The monotheistic religions have their times set apart from ordinary time to reflect on how we humans, individually and personally, are doing in the struggle to conform our lives to align better with God’s will. It’s the ‘mystery of faith’ that is knowable only within limitations on this side of life. Each one….Yom Kippur, Ramadan, Lent….involve repentance, prayer and fasting.
This week, looking for another book, I came across The Cloud of Unknowing, which I haven’t looked at in years. I pulled it down to look at again.
Intriguing…
“The Cloud of Unknowing expresses with beauty a message that has inspired such great religious thinkers as St. John of hte cross and Teilhard de Chardin, as well as countless others in search of God. Offering a practical guide to the life of contemplation, the author explains that ordinary thoughts and earthly concepts must be buried beneath a ‘cloud of forgetting,’ while our love must rise toward a God hidden in the ‘cloud of unknowing.'” (from the back jacket)

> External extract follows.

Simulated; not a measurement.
{"formula": "CuInSe2", "space_group": "I-42d", "property": "the gap, split-off energies, and Rashba and valley splittings of an insulator", "method": {"name": "a study of the band edges with spin–orbit coupling, starting from the crystal as relaxed in HSE06", "program": "dft", "settings": {"functional": "r2SCAN"}, "run_in": "r²SCAN with spin–orbit coupling", "as_run": ["The DFT code calculated the crystal again in r²SCAN with spin–orbit coupling, self-consistently and with no atom moved."], "in_general": "The DFT code finds the band edges self-consistently with spin–orbit coupling, on the ground state's structure. A Rashba or other linear coefficient is half the slope at which the spins' branches part, from where time reversal joins them. In r²SCAN, split-off energies lie typically 5% under the measurements in Carrier and Wei (arXiv:cond-mat/0403409). One giant Rashba splitting matches Sakano's photoemission (arXiv:1205.3005). The gaps are too narrow. The DFT code gives the levels and spins. Our own scripts take their differences and slopes, and take the crystal field out of a split-off energy by Hopfield's model."}, "notes": ["The DFT code calculated the crystal again in r²SCAN with spin–orbit coupling, self-consistently and with no atom moved."], "structure": {"cell": {"a": 5.827, "c": 11.725}, "sites": [["Cu", "4a", 0, 0, 0], ["In", "4b", 0, 0, 0.5], ["Se", "8d", 0.227, 0.25, 0.125]], "relaxed_in": "HSE06", "starting_structure": "a measured one from the Crystallography Open Database"}, "values": {"band_gap_with_spin–orbit_coupling_in_r²SCAN_in_eV": 0, "split-off_energy_of_the_valence_edge_in_r²SCAN_in_eV": null, "spin_splitting_at_the_valence_edge_in_r²SCAN_in_meV": null, "linear_coefficient_of_the_valence_edge's_spin_splitting_in_r²SCAN_in_eV_Å": null, "share_of_Rashba's_pattern_in_the_valence_edge's_spins_in_r²SCAN_in_%": null, "share_of_the_valence_edge's_spins_on_one_axis_in_r²SCAN_in_%": null, "overall_share_of_the_valence_edge's_spins_on_one_axis_in_r²SCAN_in_%": null, "split-off_energy_of_the_conduction_edge_in_r²SCAN_in_eV": null, "spin_splitting_at_the_conduction_edge_in_r²SCAN_in_meV": null, "linear_coefficient_of_the_conduction_edge's_spin_splitting_in_r²SCAN_in_eV_Å": null, "share_of_Rashba's_pattern_in_the_conduction_edge's_spins_in_r²SCAN_in_%": null, "share_of_the_conduction_edge's_spins_on_one_axis_in_r²SCAN_in_%": null, "overall_share_of_the_conduction_edge's_spins_on_one_axis_in_r²SCAN_in_%": null, "valley_splitting_of_the_valence_edge_in_r²SCAN_in_meV": null}, "notes_on_the_results": {"notes": ["Band gap with the coupling: none, or under 0.05 eV, against 0.07 eV without it. So the crystal has no band edges to tell of in this functional."]}, "run_times": {"this_calculation": ["r²SCAN+SOC single point with band energies (8 atoms, 147 k-points, with a search for the band edges over many further k-points): 67 s on 16 vCPUs (AMD EPYC)."]}}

When I start a book but only get so far before being distracted by tasks or duties or…other books….I mark the page and intend to get back, only to pick it up much later and have to start over again. Because for all the multi-colored highlighting I’d already done to notate the ‘special’ and evocative passages, it just won’t suffice to scan them and then pick up on, say, Chapter Six when I must absorb every probing thought offered from page one.

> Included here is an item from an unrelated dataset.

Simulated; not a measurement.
{"formula": "BiAs3", "space_group": "R-3m", "property": "electric field gradients and quadrupole couplings", "method": {"name": "r²SCAN+rVV10", "program": "dft", "known_error": "In our tests on 74 crystals, 83 quadrupole couplings of various elements lay typically 10% from the measured ones, and within 25% four times in five, though small ones can be far off."}, "notes": ["The gradients are for atoms at rest. Vzz is the tensor's principal value of largest size. A coupling is the size of eQVzz/h, for the isotope's tabulated quadrupole moment Q (Stone, IAEA, INDC(NDS)-0833, 2021, and for Bi arXiv:2503.19488). The gradients are calculated with harder PAW data than usual, which can change the gradients at elements other than Bi by about a tenth.", "Spin–orbit coupling is left out, which can move the gradients at and beside Bi. In our tests it moved some heavy elements' by next to nothing, and Bi's in Bi₂Se₃ by over half."], "caution": "Some of these results are doubtful; see the notes after them.", "values": {"sites": {"Bi": {"Vzz_1e21_V_per_m2": -2.01, "asymmetry": 0.0, "Vzz_axis": "along c", "isotope": "209Bi", "quadrupole_coupling_size_MHz": 20.5, "highest_NQR_line_MHz": 3.41}, "As": {"Vzz_1e21_V_per_m2": -7.7, "asymmetry": 0.94, "isotope": "75As", "quadrupole_coupling_size_MHz": 57.9, "highest_NQR_line_MHz": 32.9}}}, "structure": {"cell": {"a": 7.939, "c": 11.532}, "sites": [["Bi", "6c", 0, 0, 0.2398], ["As", "18h", 0.1573, 0.8427, 0.5535]], "relaxed_in": "r²SCAN+rVV10", "starting_structure": "a calculated one, made by putting other elements into a structure from the Materials Project or the Crystallography Open Database and relaxing it with the learned potential PET-OMat"}, "ground_state": {"method": "r²SCAN+rVV10", "program": "dft", "energy_above_hull_meV_per_atom": 28, "magnetic_order": "none"}, "notes_on_the_results": {"notes": ["At Bi, a coarser mesh of k-points changes the gradient by 6%.", "By Löwdin's projections, Bi's p orbital along the axis of Vzz holds 0.94 electrons, and the two across it 0.90 each on average. These counts move charge from anions to cations, so they compare only between sites with like neighbours, and to about 0.03 electron. In our tests an imbalance of under 0.2 electron followed the gradient poorly.", "At As, a coarser mesh of k-points may change the gradient by up to a quarter, or by 0.04 × 10²¹ V/m² where it is small.", "Where the asymmetry is near 1, Vzz's sign and axis say little."]}, "run_times": {"this_property": ["r²SCAN+rVV10 single point with electric field gradients, 2 runs (8 atoms, 800 eV cutoff): 25 s (896 k-points) and 41 s (2,592 k-points) on 16 vCPUs (AMD EPYC).", "r²SCAN+rVV10 single point (8 atoms, 500 k-points): 25 s on 4 vCPUs (AMD EPYC).", "Together these used 19 vCPU-minutes."]}}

Alas, I have many (many) books on the shelves (and stacked in the corner of my office) in such a state, and so it is with this one.
So to close….or to open….with the promises of this one, and to begin the Lenten season of contemplation of the mysteries of faith and the path of right-living, I’ll share with you what was highlighted on merely page 2 of the Foreward:
“Problems have solutions, but mysteries don’t, because the more we understand a mystery the more we realize how much more there is to it than we had realized at the start. The larger the island of knowledge, the longer the shoreline of wonder.”
For those entering the Lenten journey, may you encounter a large island of self-knowledge, and a long shoreline of wonder.
For everyone else untouched by Lent….or Yom Kippur or Ramadan….may you be blessed by encounters with people whose faith moved them to seek personal conversion and to serve God by serving your needs better.